I don’t know if them not rising is why this is the case, but my son liked that they held the burger and the toppings together better than the store-bought brioche buns we usually get; where the burger slips around and sometimes tears though the bun. My husband agreed, and said he liked how they didn’t get soggy from the wet toppings.
So, I’m going to give the recipe another go, but next time I’ll adjust the milk temperature to around 110 degrees, and we’ll see if they rise more, and if they like them as much. The biggest part of cooking great food is the trial and error, in my opinion. Lots of recipes I use have handwritten notes included, where I have tweaked things to my families preferences and taste buds.
The potato skins were fantastic, and the star of the show, I would say! I’d laid the toppings on pretty thick, so that could have something to do with it, but the chili oil that you spread over the shells adds a nice extra flavour component. You’ll see some plain ones, and those, of course, are for my particular eater.

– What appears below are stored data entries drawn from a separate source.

DFT results

Formula, Symmetry, System, Functional, Result
Ba3MgTi2O8, "P-3m1, trigonal", -, r2SCANh, computed energy band gap 5.98 eV
Hf4Os7Ge6, Im-3m, -, PBE, magnetic moment 0.00 μ_B/atom
RbAgPO4, "Pccm, orthorhombic", -, r2SCAN, volume 18.4 Å³ per atom
K2PdC2, P-3m1, -, r2SCAN, clamped-ion permittivity ε∞ computed with the r2SCAN functional 4.94
β-CeZnPO, -, -, r2SCAN+rVV10, computed lowest direct bandgap 0.48 eV
MgCo6P4, "P-6m2, hexagonal", -, PBE, magnetic moment 0.00 μ_B/atom
ClO2, "Pbca, orthorhombic", -, r2SCAN+D4, crystallographic density Dx 2.39 g/cm3; E_hull (compound itself excluded from the hull) 200 meV/atom
CsSbBr6, C2/c, -, HSE06, computed energy band gap 2.06 eV
tetragonal KBiTi2O6, P4mm, -, DD-r2SCANH with spin-orbit coupling, Eg^dir − Eg (DD-r2SCANH) 0.40 eV
RbSi3As3, P2/m, -, r2SCAN, rigidity modulus 19 GPa; Young modulus 48 GPa
NbBe4Si, "P-6m2, hexagonal", -, r2SCAN, formation energy -0.12 eV/atom
RbLi5O2F2, C222, -, PBE, magnetic moment 0.00 μ_B/atom
Li4AsI, "I41/amd, tetragonal", nonmagnetic calculation, r2SCAN, formation energy -0.97 eV/atom
AgBiSCl2, "Cmcm, orthorhombic", -, HSE06, computed lowest direct bandgap 1.97 eV
KNaLiP, "F-43m, cubic", -, derived from G0W0 with the Wannier-Mott model (from r2SCAN), computed absolute deviation of the optical gap from 3.1 eV 0.22 eV
Na10Mn13P12, P4mm, -, r2SCAN, formation energy -0.66 eV/atom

The dill dip was a great companion to the potatoes, instead of just plain sour cream. As a whole, this was a very decadent and rich starter that you surely shouldn’t eat much of at once. The recipe called for 6 large baking potatoes, so I froze a dozen shells, and next time I’ll just have to add the toppings and we’re good to go.
We love vegetables around here, so it’s no surprise that my son chose a crudité platter with dip. I found crackers, or the skins, to be a better vehicle for the dip personally, as we usually eat our vegetables plain. Next time I’ll look for a similar but healthier version, because I really enjoyed the dill, but with sour cream and cream cheese it was a bit heavy.
The meal was indulgent, but it was thoroughly relished by us all. I might not head to the Better Homes’ New Cook Book on a regular basis, but this exercise has proven that maybe I should a bit more often. Who knows what other timeless gems I can stumble across.
Do you remember this cook book? Is there a recipe you favour, found within its pages? If not, let me know which cook book you remember, or one you love!